Last year, I traveled with my wife to Disneyworld in Florida. We spent a week avoiding winter weather in Iowa - a vacation for ourselves this time, not tied to the grandkids. Of course we love our grandchildren, but they wouldn't have been excited to see some of the high-tech attractions three times in a row while skipping Cinderella's Castle altogether. Disney impressed us for reasons based on organization, service and engineering.

We suffered through the minor annoyance of security lines and having to remove our shoes at the Des Moines airport. Although we passed the metal detector, we were reprimanded because our maximum 3.5 ounce (100 gram) liquids were in a one-gallon plastic bag, whereas "the regulations clearly state that they must be in a one-quart plastic bag." Flying to Orlando via Atlanta, our luggage arrived in Florida on a later flight. That, however, was not a problem for Disney's highly efficient in-airport service counter. They scanned the bar code on our itinerary and we boarded an impeccably clean bus waiting to take us to the Disney properties.

As promised, our luggage was later delivered to our room without us having to make any further inquiries. The card key to the hotel room was the same that admits guests and visitors through the turnstiles into the various Disney locations. When using the card key for the first time, guests insert their index finger into a small electronic fixture which, thereafter, links the card key to just that one particular guest. The same card key tracks food and other purchases. Staff at any of the hundreds of the clean and well-run establishments and checkout counters can tell guests what portion of their pre-payment is left, or the total tab accumulated since their arrival.

Contam_Control_Seal.jpg

Cartridge Bearing Seals Photo Courtesy of Isomag

At one of the Disney eateries, we overheard a conversation between two of Disney's multitasking project-maintenance engineers. The two gentlemen seemed knowledgeable and informed in advanced electronics, hydraulics, mechanisms and critically important human interface relationships with others. It was evident that they had adapted new technologies long before their more conservative peers would reach out for the opportunity. Which gets us to the point: Don't knock Mickey Mouse. Learn from the successes of others. As an example, in industries that move fluids, look for advancements in mechanical sealing technology.

Mechanical Seals: Still an Opportunity
Competent manufacturers of mechanical seals have contributed to the uptime extension and component life upgrades realized by acknowledged best-of-class users.

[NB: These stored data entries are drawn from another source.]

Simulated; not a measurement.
{"formula": "Rb3Pu3SnTe8", "space_group": "R-3m", "property": "Bader charges", "method": {"name": "r²SCAN+rVV10, with Bader's analysis of the density", "program": "our DFT code", "known_error": "In our tests on over 100 crystals, our DFT code's and VASP's mean charges of an element differed by 0.01 e in the median, and by about 0.3 e at most, in perchlorates, where our DFT code's match a calculation with all the electrons."}, "notes": ["Sites are numbered by element in the order of the structure's list, and are given only where an element's atoms differ by 0.05 e or more.", "A Bader charge is not an oxidation state: in a salt it's usually smaller, and in an alloy it also counts how the atoms share the space.", "Our own script averages the atoms' charges, and gives any maximum of the density on a bond between two like atoms of a non-metal or metalloid to those atoms.", "Electrons between the atoms, as in an electride, count as an atom's unless the density has a maximum there.", "The values leave out spin–orbit coupling.", "The remaining notes are on the crystal's structure and ground state.", "A partly filled 5f shell has several states in r²SCAN, and a calculation can end in one that is up to 0.1 eV per atom above the lowest, with another gap and another ranking of the magnetic orders. In our tests, r²SCAN's volumes for metals with moments on plutonium ran from 6% too small to 10% too large.", "The ground state's moments on plutonium are the spins alone, without the orbital moments that spin–orbit coupling brings. The real moments on plutonium, and their order, may be quite different, and in many such metals they vanish.", "DFT can miss strong correlation in the 5f bands of plutonium, so the real states at the Fermi level may be quite different.", "r²SCAN+rVV10 can give a metal moments that are too large, or that the real one lacks, and can choose the wrong order."], "caution": "The crystal's structure or ground state is in some doubt; see the notes after the results.", "structure": {"cell": {"a": 9.014, "c": 25.573}, "sites": [["Rb", "9d", 0.5, 0, 0.5], ["Pu", "9e", 0.5, 0, 0], ["Sn", "3a", 0, 0, 0], ["Te", "6c", 0, 0, 0.2651], ["Te", "18h", 0.1705, 0.8295, 0.6013]], "relaxed_in": "r²SCAN+rVV10", "starting_structure": "a calculated one from the Alexandria database"}, "values": {"mean_charges_e": {"Rb": 0.79, "Pu": 1.62, "Sn": 0.88, "Te": -1.01}, "charges_of_unlike_sites_e": {"Te1": -1.16, "Te2": -0.97}, "mean_basin_volumes_Å3": {"Rb": 30.5, "Pu": 23.2, "Sn": 22.6, "Te": 49.2}}, "ground_state": {"method": "r²SCAN+rVV10", "program": "our DFT code", "energy_above_hull_meV_per_atom": 55, "magnetic_order": "ferromagnetic", "kind_of_order_is_decided_in_this_method": false}, "notes_on_the_results": {"notes": ["The basins leave out 4% of the cell, where the density is under 0.001 electrons per bohr³.", "The remaining notes are on the crystal's structure and ground state.", "The magnetic order is undecided, since the lowest states are too close to rank with confidence.", "Spin–orbit coupling takes the ground state's density of states at the Fermi level from 0.63 to 0.88 per eV per atom. So large a change may come from a sharp peak, and is then unreliable."]}, "run_times": {"this_property": ["Our DFT code, r²SCAN+rVV10 single point with Bader charges (15 atoms, 196 k-points, spin-polarised): 53 s on 16 vCPUs (AMD EPYC)."]}}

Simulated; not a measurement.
{"formula": "MgPdAu", "space_group": "P6_3/mmc", "property": "Bader charges", "method": {"name": "r²SCAN, with Bader's analysis of the density", "program": "our DFT code", "known_error": "In our tests on over 100 crystals, our DFT code's and VASP's mean charges of an element differed by 0.01 e in the median, and by about 0.3 e at most, in perchlorates, where our DFT code's match a calculation with all the electrons."}, "notes": ["A Bader charge is not an oxidation state: in a salt it's usually smaller, and in an alloy it also counts how the atoms share the space.", "Our own script averages the atoms' charges, and gives any maximum of the density on a bond between two like atoms of a non-metal or metalloid to those atoms.", "Electrons between the atoms, as in an electride, count as an atom's unless the density has a maximum there.", "The values leave out spin–orbit coupling."], "caution": "The crystal's structure or ground state is in some doubt; see the notes after the results.", "values": {"mean_charges_e": {"Mg": 1.63, "Pd": -0.48, "Au": -1.15}, "mean_basin_volumes_Å3": {"Mg": 5.4, "Pd": 19.2, "Au": 24.7}}, "structure": {"cell": {"a": 4.514, "c": 5.582}, "sites": [["Mg", "2c", "1/3", "2/3", 0.25], ["Pd", "2a", 0, 0, 0], ["Au", "2d", "1/3", "2/3", 0.75]], "relaxed_in": "r²SCAN", "starting_structure": "a calculated one from the Alexandria database"}, "ground_state": {"method": "r²SCAN", "program": "our DFT code", "energy_above_hull_meV_per_atom": 49, "magnetic_order": "none"}, "notes_on_the_results": {"notes": ["The remaining notes are on the crystal's structure and ground state.", "Another structure of this formula, one from OQMD in space group Cm, lies 36 meV per atom below the crystal."]}, "run_times": {"this_property": ["Our DFT code, r²SCAN single point with Bader charges (6 atoms, 1,089 k-points): 19 s on 4 vCPUs (Intel Xeon)."]}}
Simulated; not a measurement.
{"formula": "Au2Se3", "space_group": "C2/c", "property": "effective masses", "method": {"name": "r²SCAN+rVV10 without spin–orbit coupling or phonons, as the bare bands' conductivity masses, averaged over each edge's carriers at 300 K", "program": "The DFT code and BoltzTraP2 26.3.1"}, "notes": ["A carrier's mass is the harmonic mean over directions.", "The distance to the next band is the least at one k-point, among the states within 0.1 eV of the edge.", "Spin–orbit coupling on its heavy atoms can change the masses markedly.", "Coordinates of k are in the reciprocal axes of the conventional cell."], "caution": "Some of these results are doubtful; see the notes after them.", "structure": {"cell": {"a": 14.227, "b": 5.846, "c": 7.311, "beta": 126.14}, "sites": [["Au", "8f", 0.1619, -0.0084, 0.3119], ["Se", "4e", 0, 0.2272, 0.25], ["Se", "8f", 0.1514, 0.2904, 0.052]], "relaxed_in": "r²SCAN+rVV10", "starting_structure": "a calculated one from the Alexandria database"}, "values": {"electron_mass_mₑ": 0.64, "electron_masses_by_direction_mₑ": {"at 8° from [10−1]": 0.53, "along b": 0.58, "at 25° from the normal to the ab plane": 0.95}, "electron_density_of_states_mass_mₑ": 1.3, "effective_density_of_conduction_states_at_300_K_per_cm3": 3.8e+19, "conduction_bottom_at": "near k = (0.42, 0, 0.17)", "distance_to_the_next_conduction_band_eV": 0.18, "hole_mass_mₑ": 1.0, "hole_masses_by_direction_mₑ": {"at 10° from c": 0.57, "along b": 1.2, "at 10° from the normal to the bc plane": 3.2}, "hole_density_of_states_mass_mₑ": 2.4, "effective_density_of_valence_states_at_300_K_per_cm3": 9.4e+19, "valence_top_at": "near k = (1, 0.33, 0)", "distance_to_the_next_valence_band_eV": 0.26}, "ground_state": {"method": "r²SCAN+rVV10", "program": "dft", "energy_above_hull_meV_per_atom": 91, "magnetic_order": "none"}, "notes_on_the_results": {"notes": ["HSE06 puts the valence top at zone-boundary point k = (0.5, 0.5, 0), so the holes' masses may differ from these.", "The gap of these bands, 0.13 eV, is well under HSE06's with spin–orbit coupling, 0.49, so their edges may be other states than the real ones, or have other shapes.", "The remaining notes are on the crystal's structure and ground state.", "The crystal's relaxation moved far from the starting structure.", "In r²SCAN+rVV10, a gap as narrow as this crystal's is often half the real one, or less."], "on_the_method": {"known_error": "These bands' gap is far from HSE06's, which our tests don't cover, and a light band's mass can then be off by a factor of two or more."}}, "run_times": {"this_property": ["r²SCAN+rVV10 single point with band energies, 6 runs (10 atoms, 120 k-points): from 9 s (bands at 18 k-points) to 29 s (bands at 320 k-points) on 16 vCPUs (AMD EPYC), summing to 2.0 min.", "r²SCAN+rVV10 single point with band energies (10 atoms, 120 k-points, bands at 2 k-points): 16 s on 4 vCPUs (AMD EPYC).", "BoltzTraP2, band interpolation and Boltzmann transport (10 atoms, 4 bands, 589 irreducible k-points): 28 s on 4 vCPUs (AMD EPYC).", "Together these used 35 vCPU-minutes."]}}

In the field of process pumps, canned-motor configurations and magnetic-drive models have occasionally replaced sealed, conventional pumps. Also, seal life has improved and it is thus doubtful whether the total yearly consumption of engineered seals has seen a significant increase. Nevertheless, the future is bright both for innovative seal manufacturers and the knowledgeable, forward-looking seal users (KFSU). Let's examine what should be the business approach for those whom we would anticipate a bright future.

Failure Statistics Prove Revealing
In the late 1990s, the published mean-time-between-failure (MTBF) rates for centrifugal pumps included 13 months at a U.S. pulp and paper plant, 17 months at an oil refinery in Brazil, and 68 months at a U.S. oil refinery in California. In the early 2000s, MTBF numbers in excess of 100 months were occasionally reported.1 This proves that there is a wide range of MTBFs in industry. It also supports the view that the selection strategies, installation practices and troubleshooting methods of companies who always operate in a business-as-usual approach vary greatly from more progressive types.

At some of the less effective facilities, piping connected to equipment nozzles is pulled into place with chain-falls and other mechanical assistance devices. If a seal now fails as a direct result of this unacceptable installation practice, it is nevertheless assumed to be the fault of the seal. A replacement seal is hastily installed, or an altogether different seal type is tried. But even an advanced technology seal will not survive bad installation practices.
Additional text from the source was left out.